Openings: A Memoir by Sabra Moore from the NYC Women’s Art Movement (Guinea)

Openings is a memoir from the women’s art movement in New York City, from 1970 to 1992. It was written by Sabra Moore (Guinea 1964-66). After her Peace Corps tour, Sabra moved to New York City and became involved with the feminist art movement. She was president of the NYC/Women’s Caucus for Art, a key organizer of the 1984 demonstration against MoMA for excluding women and minority artists, a member of the Heresies Collective, an active member of Women Artists in Revolution and Women’s Action Coalition, and a leading organizer/creator of several large-scale women’s exhibitions in New York City, Brazil, Canada, and New Mexico. Her artistic and political involvement was showcased in the feature length film The Heretics (2011). Moore also worked for thirty years in NYC as a freelance photo editor for publishers such as Doubleday, Harper Collins, American Heritage, and Random House. Her most recent major solo show, Out of the Woods, was at the Harwood Museum in Taos (2007). Moore authored and illustrated the trade book Petroglyphs: Ancient Language/ Sacred Art (1997), and her artist’s books can be found in several museum collections, including the Brooklyn Museum and the Museum of Modern Art in NYC. Leaving Brooklyn in 1996, she now lives in Abiquiú, New Mexico.

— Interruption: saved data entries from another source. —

Computed values

With r2SCAN meta-GGA, we obtain for LaReBeB3 (space group Cmmm) a formation energy of -0.34 eV/atom.
Calculations on Na2CaAl2SiO4(PO4)2 (space group Cc) with r2SCAN meta-GGA yield a formation energy of -2.87 eV/atom.
With r2SCAN meta-GGA, we obtain for GaAl(BO3)2 (space group R-3) a formation energy of -2.65 eV/atom.
Calculations on Ta3C2 (space group R-3m) with r2SCAN meta-GGA yield a formation energy of -0.70 eV/atom.
Calculations on BaCa3Te2Se2 (space group P4/nmm) with r²SCAN+rVV10 yield a formation energy of -2.10 eV/atom.
With GGA-PBEsol, we obtain for Ti2V9Se16 (space group P-1) a formation energy of -0.86 eV/atom.
With r²SCAN+rVV10, we obtain for Mg7Hg7ZnMoSe8S8 (space group Pm) a formation energy of -0.78 eV/atom.
With r2SCAN meta-GGA, we obtain for BaCaMg4N4 (space group P-3m1) a formation energy of -0.85 eV/atom.
With r2SCAN meta-GGA, we obtain for Be2SnSiN4 (space group Pc) a formation energy of -0.90 eV/atom.
With r²SCAN+rVV10, we obtain for NbReO6 (space group P-1) a formation energy of -2.14 eV/atom.
Calculations on Y2ThGeON4 (space group I4/mcm) with r2SCAN meta-GGA yield a formation energy of -1.84 eV/atom.
Calculations on Sr3SiO5 (space group P4/ncc) with r2SCAN meta-GGA yield a formation energy of -3.22 eV/atom.
Calculations on BiAsO3 (space group P21/c) with optB86b-vdW yield a formation energy of -1.37 eV/atom.
With GGA-PBEsol, we obtain for KNa3GeNb2TeO12 (space group C2/m) a formation energy of -2.00 eV/atom.
With r2SCAN meta-GGA, we obtain for Sc2TeSe2 (space group R-3m) a formation energy of -1.72 eV/atom.
With r2SCAN meta-GGA, we obtain for Co3Ir (space group P2/c) a formation energy of 0.04 eV/atom.
Calculations on Sr7Mg4Cd13As16 (space group P3m1) with r²SCAN+rVV10 yield a formation energy of -0.79 eV/atom.
With r2SCAN meta-GGA, we obtain for Ba2TeSe5 (space group Pmmn) a formation energy of -1.23 eV/atom.
Calculations on Sc3SbTe3 (space group I4132) with r²SCAN+rVV10 yield a formation energy of -1.34 eV/atom.
With r2SCAN meta-GGA, we obtain for Cr2ZrO8 (space group Pmn21) a formation energy of -2.27 eV/atom.
Calculations on Ag3Hg2In (space group P-3m1) with r2SCAN meta-GGA yield a formation energy of 0.02 eV/atom.
Calculations on ScO (space group Fm-3m) with GGA-PBEsol yield a formation energy of -3.05 eV/atom.
With HSEsol, we obtain for LiLaAg15Ga8Al7Se32 (space group P2) a formation energy of -0.71 eV/atom.
Calculations on Ta4BeB7 (space group P63/mmc) with r2SCAN meta-GGA yield a formation energy of -0.71 eV/atom.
[r2SCAN] Zr6O [No. 163]: volume = 20.4 Å³/atom
[r2SCAN] Eu2GeOsO8 [C2]: volume = 12.7 Å³/atom
[r2SCAN] Cu3AlS4 [I-42m]: volume = 17.9 Å³/atom
[r2SCAN] Rb2Tl2PdO6 [No. 12]: volume = 16.9 Å³/atom
[r2SCAN] Ba3Zn4Ge2 [No. 12]: volume = 27.9 Å³/atom
[r2SCAN] Au2ZnIn [No. 59]: volume = 19.8 Å³/atom
[r²SCAN+rVV10] Ca3BiN [No. 194]: volume = 24.5 Å³/atom; vs expt.: Ca3BiN (Pm-3m): volume = 23.36 Å³/atom (diffraction)
[r2SCAN] Cs2YCd3F12 [No. 166]: volume = 20.1 Å³/atom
Li2CdSnBr6 (space group R3), -0.75% biaxial strain in the (10-10) plane | r2SCAN (remark: without LO-TO splitting) | highest-frequency Γ mode without LO–TO splitting 233 1/cm
hexagonal Al1 N1 Ti2 (space group P6₃/mmc, no. 194), +0.5% equibiaxial strain in (0001) | r2SCAN (remark: without LO-TO splitting) | highest-frequency Γ mode without LO–TO splitting 594 1/cm
orthorhombic Ir1 Si1 Y2 (space group Amm2, no. 38), uniaxially strained by +2% along [001] | PET-OMat-S (machine-learned potential) (remark: without LO-TO splitting) | highest-frequency Γ mode without LO–TO splitting 312 1/cm
orthorhombic Au4 Cs2 K1 Rb1 Se4 (space group Imm2, no. 44), uniaxially strained by +1% along [100] | r2SCAN (remark: without LO-TO splitting) | highest-frequency Γ mode without LO–TO splitting 230 1/cm
ZrSe2 (space group R-3m) | BEEF-vdW (remark: without LO-TO splitting) | highest-frequency Γ mode without LO–TO splitting 239 1/cm
monoclinic Ag2 Se1 Te2 (space group C2/m, no. 12), [100]–[010] shear strain: +3.6% | HISS (remark: without LO-TO splitting) | highest-frequency Γ mode without LO–TO splitting 216 1/cm
trigonal Cd2 Ra1 Sb2 (space group P3̄m1, no. 164), pressure: 4 GPa | HSE06 (remark: without LO-TO splitting) | highest-frequency Γ mode without LO–TO splitting 153 1/cm
orthorhombic Cu1 Pd3 (space group Pmmm, no. 47) | PET-OMAD-S (machine-learned potential) (remark: without LO-TO splitting) | highest-frequency Γ mode without LO–TO splitting 227 1/cm
rhombohedral F6 Fe1 Rb1 (space group R3̄m, no. 166), same cell size and shape as RbRuF₆ | MACE-MPA-0 (machine-learned potential) (remark: without LO-TO splitting) | highest-frequency Γ mode without LO–TO splitting 509 1/cm
K2CdSnS4 (space group I-42m), +1.5% biaxial strain in the (110) plane | r2SCAN (remark: without LO-TO splitting) | highest-frequency Γ mode without LO–TO splitting 351 1/cm
cubic F6 Hf1 V1 (space group Fm3̄m, no. 225), same cell size and shape as HfNbF₆ | r2SCAN (remark: without LO-TO splitting) | highest-frequency Γ mode without LO–TO splitting 603 1/cm
rhombohedral graphite (C) (space group R-3m), at 1 GPa | r²SCAN+rVV10 (remark: without LO-TO splitting) | highest-frequency Γ mode without LO–TO splitting 1597 1/cm [experimental value: C (diamond, Fd-3m) at ambient pressure: highest zone-centre phonon = 1332 cm⁻¹ (single crystal, T2g, Raman)]
tetragonal Al4 As2 N1 Sb1 (space group I4̄2m, no. 121), pressure: 0.5 GPa | PET-OMAD-S+D3(BJ) (machine-learned potential) (remark: without LO-TO splitting) | highest-frequency Γ mode without LO–TO splitting 614 1/cm
tetragonal Ba1 Bi1 F1 Mg1 (space group P4/nmm, no. 129), -2% equibiaxial strain in (001) | PBEsol (remark: without LO-TO splitting) | highest-frequency Γ mode without LO–TO splitting 275 1/cm
orthorhombic InSb (indium antimonide) (space group Cmcm, no. 63), +3.6% biaxial strain in (010), no Poisson relaxation | SevenNet-0 (machine-learned potential) (remark: doubtful; without LO-TO splitting) | highest-frequency Γ mode without LO–TO splitting 131 1/cm [experimental value: unstrained InSb (zinc blende, F-43m): highest zone-centre phonon = 180 cm⁻¹ (Raman spectroscopy)]
AgBi3S6 (space group P-1), +1.6% uniaxial strain along [010] | PET-OMat-S (machine-learned potential) (remark: without LO-TO splitting) | highest-frequency Γ mode without LO–TO splitting 298 1/cm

| formula | space group | functional | depth of the n-type pinning level below the bottom of the conduction band [eV] | E_pin(p-type) − E_VBM [eV] |
|---|---|---|---|---|
| AlInCu₂Se₄ | I4̄, no. 82 | the study of doping limits (r2SCAN, against HSE06's band edges) | 0.381 | -0.13 |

The book features Moore’s involvement in pivotal art organizations of this time and her own development as an artist, counterbalanced with her connections to family in rural East Texas and friends in New Mexico. Openings is illustrated throughout by a treasure of 950 color and black & white images of the art from this momentous period—a valuable collection that is concurrently being archived by Barnard College along with papers, letters, show cards, posters, original artworks, and other documents.

Sabra in Ibadan 1965

Sabra in Ibadan 1965

According to the publisher, “This abundantly illustrated personal narrative takes readers through twenty-two years of activism in the women’s art movements in New York City during a period of great cultural change. Author Sabra Moore vividly recounts life in this era of social upheaval in which women artists responded to war, racial tension and reconciliation, cultural and aesthetic inequality, and struggles for reproductive freedom. We learn intimately how she and fellow women artists found ways to create politically and personally effective art works, exhibitions, actions, and institutions.”

Openings: A Memoir from the Women’s Art Movement, New York City 1970-1992 is published by newvillagepress, a not-for-profit publishing division of Architects Designers Planners for Social Responsibility.